After a one-year hiatus, the Arizona baseball team’s return to the NCAA tournament was short lived as the Wildcats dropped their second game of the Fort Worth Regional with a 4-2 loss to Baylor University on Sunday.
Arizona (34-24) defeated the Bears (36-23) 10-9 in Fort Worth, Texas, on Friday but couldn’t hang on to a 2-1 lead heading into the seventh inning, bringing their up-and-down season to a screeching halt.
The Wildcats had everything working for the better part of seven innings and were nine outs away from taking on host TCU, who they lost to Saturday, with a chance to beat them twice and win the Fort Worth Regional.
In his first collegiate start, freshman Tyler Hale was stellar through six frames and with two outs and a runner on third in the seventh inning. But the ball skipped into the dirt and got away from catcher Jett Bandy, allowing the runner to score from third and tie things up.

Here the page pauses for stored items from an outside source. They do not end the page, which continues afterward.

{"compound": "GaPOSe₃", "space_group": "#1", "method": "r2SCAN meta-GGA", "static dielectric constant": 8}
{"compound": "Ca₆FeN₅", "space_group": "#193", "method": "r2SCAN and HSE06", "highest polar longitudinal frequency [cm-1]": 748}
{"compound": "BaMgTe₂O₇", "space_group": "#40", "method": "r2SCAN meta-GGA", "mean phonon frequency (Ba) [cm-1]": 96, "mean phonon frequency (Mg) [cm-1]": 336, "mean phonon frequency (Te) [cm-1]": 217, "mean phonon frequency (O) [cm-1]": 438}
{"compound": "β-GaS", "space_group": "#194", "method": "r2SCAN+rVV10", "mean on site force constant (Ga) [N/m]": 170, "mean on site force constant (S) [N/m]": 153}
{"compound": "LiZrSe₂", "space_group": "#164", "method": "r2SCAN meta-GGA", "formation energy [eV/atom]": -1.6}
{"compound": "Sr₄Mn₃O₁₀", "space_group": "#64", "method": "r2SCAN+U", "highest phonon frequency [cm-1]": 840, "mean phonon frequency [cm-1]": 336, "Debye temperature of the mean phonon frequency [K]": 645, "widest phonon gap [cm-1]": 0, "zero point energy [meV/atom]": 62.5, "isochoric specific heat at 298 K [J/(g K)]": 0.492}
{"compound": "Sr₅Nb₄O₁₅", "space_group": "#165", "method": "r2SCAN meta-GGA", "remark": "without LO-TO splitting", "highest zone-center phonon [cm-1]": 850}
{"compound": "LaCu₃S₃", "space_group": "#148", "method": "r2SCAN meta-GGA", "mean on site force constant (La) [N/m]": 130, "mean on site force constant (Cu) [N/m]": 47, "mean on site force constant (S) [N/m]": 123}
{"compound": "double perovskite LiLa₂NbO₆", "method": "r2SCAN meta-GGA", "nearest neighbours (Nb–O) [Å]": 1.98, "nearest neighbours (Li–O) [Å]": 2.14, "nearest neighbours (La–O) [Å]": 2.39}
{"compound": "Zn₂GeSiAs₄", "space_group": "#82", "system": "calculated at 300 K", "method": "r2SCAN meta-GGA", "lattice thermal conductivity within one 100 nm grain (a) [W/(m K)]": 7.7, "lattice thermal conductivity within one 100 nm grain (b) [W/(m K)]": 7.7, "lattice thermal conductivity within one 100 nm grain (c) [W/(m K)]": 6.3}
{"compound": "Ba₄P₂O", "space_group": "#64", "system": "O(1s) photoemission peak, reference: IrO2, in space group 136", "method": "r2SCAN meta-GGA", "binding energy from the valence band top [eV]": 528.42, "binding energy shift [eV]": -1.58, "initial state part of the shift [eV]": -2.52, "screening part of the shift [eV]": 0.94}
{"compound": "Ba₂ZnAs₂", "space_group": "#72", "method": "r2SCAN+rVV10", "isochoric specific heat at 298 K [J/(g K)]": 0.248}
{"compound": "GdBi2O4Cl", "space_group": "P4/mmm", "method": "r2SCAN meta-GGA", "energy above hull [meV/atom]": 0.0, "cohesive energy [eV/atom]": 4.85, "density [g/cm³]": 8.23, "formation energy with spin-orbit coupling [eV/atom]": -2.082}
{"compound": "kyawthuite (BiSbO₄)", "system": "calculated at 300 K", "method": "r2SCAN meta-GGA", "lattice thermal conductivity [W/(m K)]": 4.6, "isotopically pure lattice thermal conductivity [W/(m K)]": 4.7, "lattice thermal conductivity in 100 nm grains [W/(m K)]": 3.1, "lattice thermal diffusivity [mm²/s]": 1.9, "isochoric heat capacity [MJ/(m³ K)]": 2.40, "heat capacity weighted anharmonic linewidth percent of frequency": 1.9}
{"compound": "Bi2Sb2Te3Se3", "space_group": "R3m", "method": "r2SCAN+rVV10 and r2SCAN", "mean electronic permittivity": 22.66}
{"compound": "hexagonal BaTiS3", "space_group": "P63/mmc", "system": "electrons", "method": "HSE06 + spin-orbit coupling", "highest power factor over relaxation time (300 K) [×10¹⁰ W/(m K² s)]": 5.6, "highest power factor over relaxation time (600 K) [×10¹⁰ W/(m K² s)]": 15, "highest power factor over relaxation time (900 K) [×10¹⁰ W/(m K² s)]": 25}
{"compound": "LiHoO₂", "space_group": "#14", "system": "calculated at 600 K", "method": "r2SCAN meta-GGA", "median free path (heat carriers) [nm]": 19, "median speed (heat carriers) [km/s]": 2.7, "median lifetime (heat carriers) [ps]": 6.4}
{"compound": "MgZrNi₂Bi₂", "space_group": "#122", "method": "r2SCAN meta-GGA", "largest longitudinal e [C/m²]": 0.06, "largest longitudinal d [pC/N]": 0.6, "largest shear d [pC/N]": 2.0, "size of hydrostatic d [pC/N]": 0.0, "largest longitudinal g [mV m/N]": 2.1, "largest thickness coupling k2 [%]": 0.0}
{"compound": "CaBiO(CO₃)F", "space_group": "#54", "system": "hole transport", "method": "r2SCAN + spin-orbit coupling", "remark": "The holes are so heavy that they may hop rather than move in bands, which the calculation assumes", "Seebeck coefficient at 600 K (doping 1e+18 per cm³) [μV/K]": 835, "Seebeck coefficient at 600 K (doping 1e+19 per cm³) [μV/K]": 636, "Seebeck coefficient at 600 K (doping 1e+20 per cm³) [μV/K]": 438, "Seebeck coefficient at 600 K (doping 1e+21 per cm³) [μV/K]": 238}
{"compound": "SrCa₂S₃", "space_group": "#71", "method": "r2SCAN meta-GGA", "strongest infrared line [cm-1]": 221, "strongest infrared line's intensity [km/mol]": 691, "total infrared intensity [km/mol]": 2482, "highest polar longitudinal frequency [cm-1]": 333}
{"compound": "CaLa2GeO6", "space_group": "R-3", "method": "HSE06 hybrid DFT", "electronic permittivity": 4.08, "refractive index": 2.02, "birefringence": 0.058, "reflectance below the gap": 0.114, "electronic polarisability [Å³ per formula unit]": 15.9}
{"compound": "rutile MgF₂", "space_group": "#136", "method": "r2SCAN meta-GGA", "thermal expansion at 300 K (a) [ppm/K]": 8.0, "thermal expansion at 300 K (b) [ppm/K]": 8.0, "thermal expansion at 300 K (c) [ppm/K]": 13.4, "observed": "linear thermal expansion coefficient = 8.9 10⁻⁶/K (in the basal plane, 300 K), linear thermal expansion coefficient = 14.2 10⁻⁶/K (along c, 300 K)"}
{"compound": "defect chalcopyrite HgAl₂Se₄", "space_group": "#82", "system": "calculated at 300 K", "method": "r2SCAN meta-GGA", "cubic forces at classical thermal displacements percent of harmonic": 19, "four phonon percent of heat carrying phonons scattering": 15, "tunnelling percent of conductivity": 3}
{"compound": "Ba₂SrGa₂As₄", "space_group": "#12", "method": "HSE06 + spin-orbit coupling", "undoped Seebeck coefficient (third, 300 K) [μV/K]": 186, "undoped Seebeck coefficient (third, 600 K) [μV/K]": 91, "undoped Seebeck coefficient (third, 900 K) [μV/K]": 60}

From that point on nothing went Arizona’s way. The Wildcats appeared to take a 3-2 lead after freshman shortstop Alex Mejia, who drove in Arizona’s only two runs, blasted a shot over the left field fence. But the ball drifted barely foul and Baylor got out of the inning unscathed.
Freshman reliever Stephen Manthei then came on for Hale – who yielded two runs on three hits and five walks while striking out seven in seven innings of work– in the eighth and quickly found himself in a hole with runners on first and second and one out.
Manthei induced a ground ball in the next at bat, but Mejia bobbled the ball, loading the bases for the Bears. Baylor then took the lead with a sacrifice fly to right, which would have been the third out of the inning if it weren’t for Mejia’s error.
Baylor tacked on another run in the eighth and Arizona couldn’t mount a comeback against 6-foot-6 senior right-hander Willie Kempf, who stole the show by going eight innings and allowing two runs off of seven hits while fanning eight. Brooks Pinckard closed the door for the Bears, and Wildcats’ postseason was cut short.
Arizona struggled to figure out Kempf as it hit only .212 (7-for-33) on the day and didn’t walk once. Hale and company did hold the Bears to an even uglier batting average, .188 (6-for-32), but yielded six walks and committed a pair of errors and a wild pitch that proved to be costly.
The Wildcats were far from stellar this postseason, and there is no doubt they are disappointed with the final outcome. They weren’t very sharp in their three games in the Fort Worth Regional, and the team that won 15 straight games earlier in the year didn’t quite show up.
But Arizona surpassed all expectations this season, as it took the nation by storm early on despite battling the growing pains that come along with being the youngest team in the Pacific 10 Conference with 17 freshmen.
Needless to say, the early exit won’t bring smiles to the faces of the Arizona baseball team, but to even earn a postseason bid one year after what head coach Andy Lopez called a “”nightmare”” of a season says a lot about the character of the new-look Wildcats.